Does all this urban fishing talk leave you frenzied as a spawning walleye, and in need of proof that such fishing can be done? Then proceed to Sea Salt, the restaurant Weglinski co-owns with business partner John Blood, and check out the pictures of remarkable fish on the walls—all caught within 15 minutes of the restaurant in Twin Cities lakes and rivers. Does all this talk of fish make you yearn for lunch? Then proceed to Sea Salt as well, because this unassuming little restaurant in Minnehaha Park has the freshest fish in the Twin Cities, at prices appropriate for the setting.
Like what? Like a plate of soft, warm tacos filled with inch-thick Marlin fillets ($5.95) enlivened with fresh chopped cilantro, onions, and tomatoes, and served with little squares of lime. I've never had such fresh, real fresh fish tacos in town, not even in white-tablecloth restaurants. Each bite was clean and energetic, as only the freshest fish is. Incredibly crisp, thinly cut strips of Alaskan haddock star in a fantastic fried-fish basket ($9.95), in tacos ($4.95), and in a big, sloppy charmer of a po' boy ($9.95), made light, creamy, and drippy with plenty of add-ins like mayonnaise, sliced tomato, and lettuce. A basket of cornmeal-crusted "clam fries"—the meat of the clam without the belly, also known as clam strips—($5.95) were so crisp they were crisp squared; crisp from the frying and instant delivery to the table, and crisp from the teensy facets of the crisped cornmeal. They were more devourable than potato chips.
Even if Sea Salt, in all its deceptively lowbrow counter-service humility, only had these deliciously simple ocean treats, it would be worth your time. However, it has a lot of highbrow waterborne joys as well, like the lake herring that stole my heart.
How's that? Oh, you should have seen it. It was a Lake Superior herring, about 10 inches long, silvery, cleaned simply, and grilled hard, hot, and fast so that it was blackened beautifully on both sides. It was served beneath a rough-chopped sauce of tomatoes, thickly sliced giant pimento-stuffed green olives, and whole black calamata olives. And oh, how tender it was, how fresh, how roasty, how delicious, the flesh pulling away from the bones with the merest pressure of a plastic fork. I haven't had fish like that since I last dined in Portugal, on the beach—and that fish was enhanced by being in Portugal, on the beach. At $9.95 it was without question the best affordable fish I've ever had in the Twin Cities.

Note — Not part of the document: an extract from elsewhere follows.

{"formula": "tetragonal Ba2ScTaO6", "sg": "P4/mmm, #123", "xc": "TASK", "remark": "doubtful", "reciprocal of the direction-averaged inverse hole effective mass [mₑ]": 0.802}
{"formula": "tetragonal NaAcPb2S4", "sg": "I4/mmm, #139", "xc": "optB88-vdW", "reciprocal of the direction-averaged inverse hole effective mass [mₑ]": 0.164}
{"formula": "Mg2Cd2Zn2Se3S3", "sg": "P1", "xc": "DFT-LDA", "reciprocal of the direction-averaged inverse hole effective mass [mₑ]": 0.348, "mixing enthalpy with respect to Cm MgCdZnSe3 and Cm MgCdZnS3 [meV/atom]": 1.794}
{"formula": "rhombohedral Sr2LaNbO6", "sg": "R-3, #148", "xc": "DFT-LDA", "remark": "doubtful", "reciprocal of the direction-averaged inverse hole effective mass [mₑ]": 3.120}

When I was eavesdropping on kitchen staff chatting with another table, I heard someone say this marvelous herring would probably become a staple. And my date and I locked eyes and slightly widened them, in the mode of co-conspirators who spy a $100 bill on the floor, and don't want anyone to know they've seen it. We'd be back! Daily! Especially before the review ran! Unfortunately, this turned out to be a red herring, as well as a Lake Superior one, and the fish has yet to reappear.